Distribution-free two-sample testing with blurred total variation distance
Rohan Hore, Rina Foygel Barber
TL;DR
This work tackles the challenge of distribution-free two-sample testing by introducing blurred total variation, a smoothing-based relaxation of the classical TV distance. It provides distribution-free lower and upper confidence bounds for blurred TV, along with Monte Carlo estimators and bandwidth-adaptive schemes that maintain validity without distributional assumptions. A key insight is that inference quality depends on intrinsic rather than ambient dimension, enabling meaningful guarantees when data lie on or near a low-dimensional structure. The approach offers practical tools for hypothesis testing and model evaluation in high-dimensional nonparametric settings, with proofs relegated to the appendix.

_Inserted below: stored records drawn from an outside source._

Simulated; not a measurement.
{"formula": "NbFe4Pd", "space_group": "F-43m", "property": "relaxed structure and formation energy", "method": {"name": "r²SCAN", "program": "dft", "known_error": "On magnetic metals in our tests, it missed measured formation enthalpies by 0.08 eV per atom and volumes by 2% on average. Its competing phases and elements may have used any of our builds. Put on one zero, their energies agreed within 0.13 meV per atom in nine of ten, but about one magnetic run in fifty ended in another state."}, "notes": ["A learned potential took the relaxation's first steps, and DFT finished it. No distortion of lower symmetry was looked for, except any that an order of spins or orbitals brings, so the crystal may be unstable against one.", "The hull is built from a list of measured and predicted phases of these elements, in the same method. Most of those were relaxed by a learned potential and then loosely by DFT, which in a few left the potential's cell as it was.", "In our tests the cohesive energies of 22 transition metals missed by 0.4 eV per atom on average, and a compound carries its elements' errors in proportion.", "The states at the Fermi level are averaged over about 0.1 eV.", "The formation energy is relative to bcc Nb, ferromagnetic bcc Fe and fcc Pd (ferromagnetic in r²SCAN, unlike the real metal; the moments lower that metal by about 10 meV per Pd atom).", "Our list of phases has no other structure of this formula, so none was compared.", "r²SCAN puts the magnetic metals Cr, Fe and Co too low in energy beside many of their compounds, so one that has been made can seem unstable, most of all where that element is among its competing phases. In our tests, the formation energies of CoSb, Co₂P, Zr₂Co, HfCo₂, FeGe, FeSi and Cr₃Si lay about 0.1 to 0.2 eV per atom above measured ones, but those of Pt's alloys with Cr or Fe (CrPt₃, FePt, FePt₃ and Fe₃Pt) lay about as far below.", "r²SCAN can give a metal moments that are too large, or that the real one lacks, and can choose the wrong order."], "structure": {"cell": {"a": 6.82}, "sites": [["Nb", "4a", 0, 0, 0], ["Fe", "16e", 0.6259, 0.6259, 0.6259], ["Pd", "4c", 0.25, 0.25, 0.25]], "relaxed_in": "r²SCAN", "before_relaxation": {"source": "a calculated one from the Alexandria database", "space_group": "F-43m", "cell": {"a": 6.781}, "sites": [["Nb", "4a", 0, 0, 0], ["Fe", "16e", 0.6252, 0.6252, 0.6252], ["Pd", "4c", 0.25, 0.25, 0.25]]}}, "values": {"formation_energy_eV_per_atom": -0.067, "energy_above_hull_meV_per_atom": 52, "cohesive_energy_eV_per_atom": 4.93, "band_gap_eV": 0.0, "states_at_fermi_level_per_eV_per_atom": 0.41, "unenhanced_sommerfeld_coefficient_mJ_per_K2_per_mol_of_atoms": 0.97, "density_g_per_cm3": 8.85, "volume_Å3_per_atom": 13.22, "magnetic_order": "ferrimagnetic", "kind_of_order_is_decided_in_this_method": true, "net_moment_μB_per_formula_unit": 9.06, "dimensions_of_bonding": 3, "is_polar": false, "nearest_neighbours_Å": {"Fe–Fe": 2.39, "Fe–Pd": 2.83, "Nb–Fe": 2.83}, "neighbours": {"Nb": "12 Fe at 2.83 Å and 4 Pd at 2.95 Å", "Fe": "6 Fe (3 at 2.39 and 3 at 2.43 Å), 3 Nb at 2.83 Å and 3 Pd at 2.83 Å [icosahedron]", "Pd": "12 Fe at 2.83 Å and 4 Nb at 2.95 Å"}, "lowest_mixture_of_other_formulas": [{"formula": "NbFe5", "space_group": "F-43m", "share_of_atoms": 0.5, "formation_energy_eV_per_atom": -0.019, "structure_is_from": "Alexandria"}, {"formula": "NbPd2", "space_group": "Immm", "share_of_atoms": 0.25, "formation_energy_eV_per_atom": -0.436, "structure_is_from": "the Materials Project"}, {"formula": "Fe", "share_of_atoms": 0.25}], "energy_above_that_mixture_meV_per_atom": 52}, "run_times": {"relaxation_and_ground_state": ["The learned potential PET-OMat, first guess at the structure, which DFT may not use (6 atoms): 9 s on 4 vCPUs (AMD EPYC).", "r²SCAN single point, 2 runs (6 atoms, spin-polarised): 11 s (5×5×5 k-mesh) and 18 s (8×8×8 k-mesh, light settings) on 4 vCPUs (AMD EPYC).", "r²SCAN relaxation (6 atoms, 8×8×8 k-mesh, spin-polarised, 5 steps): 17 s on 4 vCPUs (AMD EPYC).", "r²SCAN relaxation, 2 runs (12 atoms, 256 k-points, spin-polarised): 17 s (6 steps) and 36 s (7 steps) on 16 vCPUs (AMD EPYC).", "r²SCAN single point, 9 runs: from 4 s (6 atoms, 8×8×8 k-mesh, light settings) to 48 s (12 atoms, 256 k-points, spin-polarised, light settings) on 4 vCPUs (AMD EPYC), summing to 3.9 min.", "r²SCAN single point (12 atoms, 500 k-points, spin-polarised): 16 s on 16 vCPUs (AMD EPYC).", "r²SCAN single point with band energies (6 atoms, 10×10×10 k-mesh, bands at 108 k-points, spin-polarised): 28 s on 4 vCPUs (AMD EPYC).", "Together these used 40 vCPU-minutes."]}}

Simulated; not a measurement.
{"material": "amorphous Ge₂₉Si₂₀Se₅₁", "family": "chalcogenide glasses", "design": {"Ge": 29, "As": 0, "Sb": 0, "Si": 20, "Ga": 0, "chalcogens": {"Se": 100}}, "nominal_atomic_percent": {"Ge": 29, "Si": 20, "Se": 51.0}, "method": "One small cell of this glass, which a learned potential quenched from the melt. r²SCAN-D3 in the DFT code relaxed the atoms without spin, in a cell whose volume the potential had set, and HSE06 was run on the result. A gap lies between a cell's highest filled and lowest empty levels at Γ. The gap without tail states leaves about four orbitals per hundred atoms out of each band. The formation energy is from the elements' crystals, with no correction. The quench is many orders of magnitude faster than any real melt's, and the glass has no hydrogen or pores, so a deposited film may be denser or lighter. This composition may crystallise or unmix when it is really melted. In tests r²SCAN-D3 lowered the potential's resting cells by 20 to 75 meV/atom, so the potential's structures are approximate.", "check_against_measurements": "None of these values has been checked against measurements.", "atoms_in_the_cell": {"Ge": 23, "Se": 40, "Si": 16}, "shows_crystalline_order": false, "formation_energy_ev_per_atom": -0.153, "r2scan_gap_ev": 0.972, "r2scan_gap_without_tail_states_ev": 1.555, "hse06_gap_ev": 1.306, "hse06_gap_without_tail_states_ev": 1.943, "relaxation": {"converged": true, "steps": 14, "energy_change_ev": -3.288, "largest_force_left_ev_per_angstrom": 0.036}, "structure_from_the_learned_potential": {"cubic_cell_side_angstrom": 13.097, "positions_angstrom": {"Ge": [[10.916, 5.89, 12.768], [0.423, 10.118, 6.279], [1.534, 10.293, 8.684], [1.559, 8.426, 11.801], [13.076, 11.622, 3.827], [7.078, 4.161, 2.715], [0.958, 6.458, 3.79], [10.204, 11.595, 0.534], [2.292, 12.398, 9.987], [4.017, 11.154, 2.433], [0.25, 6.784, 13.096], [2.267, 1.502, 8.829], [9.337, 12.071, 10.588], [0.673, 4.033, 4.005], [1.615, 2.509, 2.162], [3.381, 7.048, 6.072], [12.9, 0.741, 2.347], [1.65, 12.544, 12.444], [9.297, 2.866, 0.318], [8.873, 7.548, 2.646], [3.529, 2.022, 3.872], [6.499, 9.829, 6.524], [3.846, 7.887, 10.792]], "Se": [[10.376, 4.889, 5.343], [6.89, 6.203, 4.204], [1.085, 3.23, 10.072], [0.02, 9.154, 10.155], [12.416, 13.048, 0.067], [11.005, 9.398, 12.847], [10.748, 10.812, 3.071], [9.333, 6.818, 10.865], [11.365, 12.495, 9.238], [9.171, 5.235, 1.479], [4.333, 10.37, 0.181], [4.243, 5.382, 10.544], [4.751, 0.434, 2.015], [7.866, 2.391, 5.725], [10.836, 1.868, 2.998], [0.896, 7.555, 5.94], [7.757, 0.818, 9.164], [1.309, 9.86, 2.305], [3.421, 6.218, 3.555], [2.187, 3.777, 5.908], [4.494, 2.276, 8.401], [2.388, 0.191, 5.153], [7.468, 5.429, 7.863], [12.211, 1.656, 6.516], [4.686, 11.986, 10.162], [9.585, 12.321, 5.993], [10.225, 3.562, 8.868], [8.623, 10.254, 9.085], [7.396, 3.609, 11.345], [5.282, 5.128, 1.111], [6.166, 8.742, 10.694], [7.305, 8.444, 0.923], [1.671, 4.79, 0.425], [11.228, 3.595, 12.162], [4.106, 2.294, 12.159], [4.116, 9.491, 5.48], [7.456, 9.988, 4.199], [11.324, 9.328, 6.911], [3.404, 8.727, 8.566], [5.885, 12.458, 6.496]], "Si": [[5.545, 0.287, 8.626], [2.61, 3.932, 11.6], [5.45, 7.174, 2.698], [7.294, 7.312, 11.999], [7.911, 0.436, 6.905], [2.97, 1.074, 0.623], [6.07, 5.343, 12.067], [2.069, 10.317, 0.104], [0.008, 7.875, 2.126], [10.982, 8.801, 1.938], [9.013, 3.971, 6.964], [10.278, 11.124, 7.81], [11.713, 3.078, 4.76], [5.384, 9.407, 3.54], [1.412, 1.709, 6.574], [8.582, 4.87, 9.769]]}}, "structure_relaxed_by_dft": {"cubic_cell_side_angstrom": 13.097, "positions_angstrom": {"Ge": [[10.901, 6.067, 0.002], [0.829, 9.793, 5.94], [1.528, 10.173, 8.515], [1.47, 8.451, 11.606], [12.827, 11.471, 3.743], [6.519, 4.274, 2.768], [0.826, 6.468, 3.793], [10.271, 11.626, 0.363], [2.135, 12.406, 9.953], [3.711, 11.425, 2.369], [0.254, 6.755, 12.875], [2.204, 1.607, 8.84], [9.624, 11.227, 10.38], [0.612, 3.971, 3.831], [1.713, 2.125, 2.541], [3.626, 6.815, 5.843], [12.919, 0.523, 2.335], [1.589, 12.559, 12.501], [9.458, 2.884, 0.876], [9.102, 7.429, 3.029], [3.651, 1.796, 4.202], [6.302, 9.751, 6.514], [3.953, 8.219, 10.978]], "Se": [[10.485, 4.757, 5.549], [6.344, 6.308, 4.226], [1.188, 3.534, 9.921], [13.052, 9.052, 9.899], [12.351, 0.196, 13.032], [11.017, 9.403, 12.681], [10.622, 10.741, 2.793], [9.517, 6.843, 10.877], [11.474, 12.299, 9.009], [8.817, 4.879, 2.204], [4.106, 10.225, 0.216], [4.272, 5.549, 10.408], [4.808, 0.51, 1.817], [7.739, 2.387, 5.998], [10.803, 1.637, 3.089], [1.031, 7.159, 6.131], [7.699, 0.538, 9.282], [1.212, 9.794, 2.346], [3.176, 6.339, 3.439], [2.09, 3.694, 5.757], [4.471, 2.273, 8.348], [2.357, 13.078, 5.495], [7.689, 5.548, 7.912], [12.154, 1.559, 6.532], [4.531, 12.132, 10.356], [9.527, 12.371, 5.869], [10.157, 3.399, 9.125], [8.909, 9.851, 8.566], [7.331, 3.89, 11.489], [5.051, 5.724, 0.934], [6.913, 9.556, 11.057], [7.647, 8.328, 1.166], [1.778, 4.919, 0.267], [11.364, 3.738, 12.767], [4.117, 2.454, 12.153], [4.047, 9.359, 5.361], [7.293, 10.131, 4.224], [11.536, 9.315, 6.346], [3.584, 8.931, 8.665], [5.814, 12.447, 6.571]], "Si": [[5.449, 0.269, 8.736], [2.716, 4.115, 11.491], [5.712, 7.546, 2.383], [7.505, 7.676, 11.899], [7.899, 0.327, 7.002], [2.943, 1.236, 0.616], [6.055, 5.761, 11.952], [1.84, 10.258, 0.059], [13.071, 7.824, 1.984], [10.892, 8.606, 1.78], [9.079, 3.885, 7.142], [10.51, 10.984, 7.442], [11.726, 2.969, 4.771], [5.206, 9.715, 3.378], [1.344, 1.683, 6.589], [8.643, 4.919, 9.904]]}}, "run_times": ["a learned potential's quench at 0.5 K/ps in LAMMPS, 4 melts to a run, 4 runs (400 atoms): 6,989 to 7,044 s each on 4 vCPUs (AMD EPYC).", "a learned potential's quench of 6 small cells in LAMMPS (80 atoms): 235 s on 4 vCPUs (AMD EPYC).", "r²SCAN-D3 relaxation, 6 runs (79 to 81 atoms): 69 to 593 s each on 16 vCPUs (AMD EPYC, Intel Xeon).", "r²SCAN-D3 single point, 6 runs (79 to 81 atoms): 9 to 17 s each on 16 vCPUs (AMD EPYC).", "HSE06 single point, 6 runs (79 to 81 atoms): 34 to 43 s each on 16 vCPUs (AMD EPYC)."]}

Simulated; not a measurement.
{"formula": "KNaGa2I4", "space_group": "P2/m", "property": "refractive index and optical absorption", "method": {"name": "r²SCAN+rVV10 by independent particles, moved to HSE06's gap, without excitons, local fields, phonons or spin–orbit coupling", "program": "dft", "known_error": "In our tests on 54 crystals with direct gaps over 1.2 eV, it missed the refractive index measured below the gap by 3% on average, while Abbe numbers were about a quarter too high, and absorption near the edge was often only half the measured."}, "notes": ["If p, d or f levels of I form a band edge, spin–orbit coupling mixes them, which can brighten a weak or forbidden transition, though not one that parity forbids, and can shrink the spread between polarisations.", "The onsets share the error of HSE06's gap. In our tests on 31 oxides and halides of Zn, Cd, Ga, In, Ge, Sn or Sb, HSE06's gap was nearly always narrower than the measured one, by 0.55 eV on average.", "Coordinates of k are in the reciprocal axes of the conventional cell.", "The remaining notes are on the crystal's structure and ground state.", "The gap of a halide in r²SCAN+rVV10 is typically 25 to 35% too narrow, by our tests."], "caution": "Some of these results are doubtful; see the notes after them.", "structure": {"cell": {"a": 8.139, "b": 4.682, "c": 8.153, "beta": 109.28}, "sites": [["K", "1a", 0, 0, 0], ["Na", "1f", 0, 0.5, 0.5], ["Ga", "1e", 0.5, 0.5, 0], ["Ga", "1g", 0.5, 0, 0.5], ["I", "2m", 0.2501, 0, 0.7391], ["I", "2n", 0.2582, 0.5, 0.2642]], "relaxed_in": "r²SCAN+rVV10", "starting_structure": "a calculated one from the Alexandria database"}, "values": {"refractive_index_at_long_wavelengths": 2.17, "electronic_permittivity": 4.69, "refractive_index_at_589_nm": 2.29, "refractive_index_at_589_nm_by_polarisation": {"nearly perpendicular to the bc plane": 2.27, "along b": 2.3, "at 3° from c": 2.3}, "birefringence_at_long_wavelengths": 0.02, "birefringence_at_589_nm": 0.027, "abbe_number": 13, "onset_of_direct_absorption_at_1_per_μm_eV": 3.47, "onset_above_band_gap_eV": 0.31, "onset_of_direct_absorption_at_10_per_μm_eV": 4.11, "direct_absorption_at_589_nm_per_μm": 0, "efficiency_of_an_ideal_solar_cell_0.5_μm_thick_by_direct_absorption_percent": 1.9}, "ground_state": {"method": "r²SCAN+rVV10", "program": "dft", "energy_above_hull_meV_per_atom": 117, "magnetic_order": "none"}, "notes_on_the_results": {"notes": ["Every transition is moved up by 0.41 eV, which makes the least direct gap 3.16 eV, as in HSE06. That is also its band gap.", "The transition across r²SCAN+rVV10's least direct gap, at the zone-boundary point k = (0.5, 0, 0), is weak: its Kane energy 2|p|²/m is 0.72 eV, as a mean over polarisations. The first transition at that point whose mean Kane energy is 1 eV or more lies 1.17 eV higher.", "Direct absorption that is under 1 per μm, but can still matter in a thick piece, begins at the least direct gap of 3.16 eV.", "Some polarisation reaches 1 per μm at 3.21 eV, and at 3.58 eV all of them do, a spread of 0.36 eV. The first polarisation lies nearly perpendicular to the bc plane and the last nearly perpendicular to the ab plane, 77° apart.", "Up to 10 eV, the mean ε₂, smoothed by 0.1 eV, has peaks of 12 at 4.9 eV, 8.0 at 6.2 eV and 3.6 at 7.7 eV.", "Sunlight (AM1.5G) offers 1.2 mA/cm² above the band gap of 3.16 eV, of which a film 500 nm thick on a mirror, with no reflection at its front, absorbs 0.7. With only the radiative loss of a perfect absorber with that gap, a film's efficiency would be 1.9%.", "Spin–orbit coupling, which is left out, narrows the least direct gap by 0.09 eV, and may move the onsets by as much."]}, "run_times": {"this_property": ["HSE06 single point with band energies (8 atoms, 45 k-points, bands at 10 k-points): 23 s on 16 vCPUs (Intel Xeon).", "r²SCAN+rVV10 single point with independent-particle optics (8 atoms, 54 k-points, 106 bands, k·p interpolation between the k-points): 63 s on 4 vCPUs (Intel Xeon).", "r²SCAN+rVV10 single point with independent-particle optics (8 atoms, 54 k-points, 1 k-point for the optics, 21 empty bands): 26 s on 4 vCPUs (Intel Xeon).", "Together these used 12 vCPU-minutes."]}}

Overall, blurred TV serves as a principled, tractable surrogate for TV that preserves interpretability while enabling assumption-free inference.
Abstract
Two-sample testing, where we aim to determine whether two distributions are equal or not equal based on samples from each one, is challenging if we cannot place assumptions on the properties of the two distributions. In particular, certifying equality of distributions, or even providing a tight upper bound on the total variation (TV) distance between the distributions, is impossible to achieve in a distribution-free regime. In this work, we examine the blurred TV distance, a relaxation of TV distance that enables us to perform inference without assumptions on the distributions. We provide theoretical guarantees for distribution-free upper and lower bounds on the blurred TV distance, and examine its properties in high dimensions.